**Brief:** According to the article on using MySQL as a Pub/Sub, which SQL statements offer the simplest way to publish and to consume messages?

**Page excerpt:**
Using MySQL as a Pub/Sub

Miłosz Smółka
Co-founder of Three Dots Labs. Creator of Watermill. Author of Go With The Domain.

If you compare MySQL or PostgreSQL with Kafka or RabbitMQ, at first, it seems they are entirely different software. And usually, that’s true, as you would use them for quite different tasks. What they have in common is processing streams of data, and they specialize in specific ways of doing it.

While Kafka and RabbitMQ are popular examples of Pub/Subs (also known as message queues or stream processing platforms), I’d like to share some patterns for using SQL databases as Pub/Subs as well. But shouldn’t we pick the right tool for the job? That’s right. However, SQL databases are readily available if you don’t have access to the dedicated messaging infrastructure. They also have some unique features that turn out useful while working with message-driven applications.

I’m going to show three examples of such cases with solutions based on the Watermill library for Go, although the patterns stay the same regardless of the language. But first, let’s ask the fundamental question.

What is a Pub/Sub?

If you generalize it enough, you can define any Pub/Sub client with just two methods (as the name suggests): one for publishing a new message to a topic, and the other for subscribing for messages from a topic.

    Publish(topic, message)
    Subscribe(topic) stream<message>

So how do you implement this interface for an SQL database? The simplest way is to use INSERT statements for publishing and SELECT for consuming messages. More advanced subscribing patterns can be achieved with mechanisms like MySQL’s binlog or PostgreSQL’s LISTEN and NOTIFY commands. But for most use cases, the simple approach should be good enough.

Using Watermill

The two-method pseudocode above is also the base idea behind Watermill’s Publisher and Subscriber interfaces. It turns out you can hide quite a lot of complexity behind this abstraction. To implement any Pub/Sub, all you have to do is implement these two methods. One of the supported Pub/Subs is the SQL Pub/Sub.

All examples below include a short snippet of Watermill’s handler, which is a function that receives a message and can return new messages to be published.

    func(msg *message.Message) ([]*message.Message, error)

See the Getting started guide for more details.

Pattern 1: Persistent Event Log

Message queues offer various features depending on the design. That’s why no one fits all use cases.

One of such features is persistent storage. For example, Apache Kafka comes out of the box with support for storing messages on topics as long as you need it. Others, like Google Cloud Pub/Sub*,* treat messages as ephemeral and delete them after they are consumed or even after several days without being acknowledged.

You don’t always need to store messages, but it comes in useful when working with domain events. It allows processing events from the past again, sort of like “going back in time” (a similar approach to Event Sourcing, although much simplified).

If you’d like to keep your current messaging software but need persistent storage for events, an SQL database might be the right choice.

Implementation

The Watermill handler for this pattern is the simplest one. It works just like a transparent proxy, moving messages from one system to the other. The Router component does all the work in the background. All you have to do is define the subscriber, publisher, and corresponding topics.

    router.AddHandler(
    	"googlecloud-to-mysql", // unique handler name
    	googleCloudTopic,       // subscriber's topic
    	googleCloudSubscriber,  // subscriber
    	mysqlTable,             // publisher's topic
    	mysqlPublisher,         // publisher
    	func(msg *message.Message) ([]*message.Message, error) {
    		return []*message.Message{msg}, nil
    	},
    )

See full source: persistent-event-log example.

**Source material:**
Properties predicted by machine learning for real and hypothetical materials (not first-principles results)

[an ML model of a dielectric-dependent hybrid with spin–orbit coupling] Bi₀.₅La₀.₅LuO₃/La₀.₅Bi₀.₅In₀.₅Lu₀.₅O₃ interface, (001) orientation, at the in-plane lattice constant of Ba₀.₅Pb₀.₅ZrO₃ (remark: this method failed a lab check): conduction-band edge of La₀.₅Bi₀.₅In₀.₅Lu₀.₅O₃ above that of La₀.₅Bi₀.₅LuO₃ = 0.06 eV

**Response to the task:** INSERT statements for publishing and SELECT for consuming messages.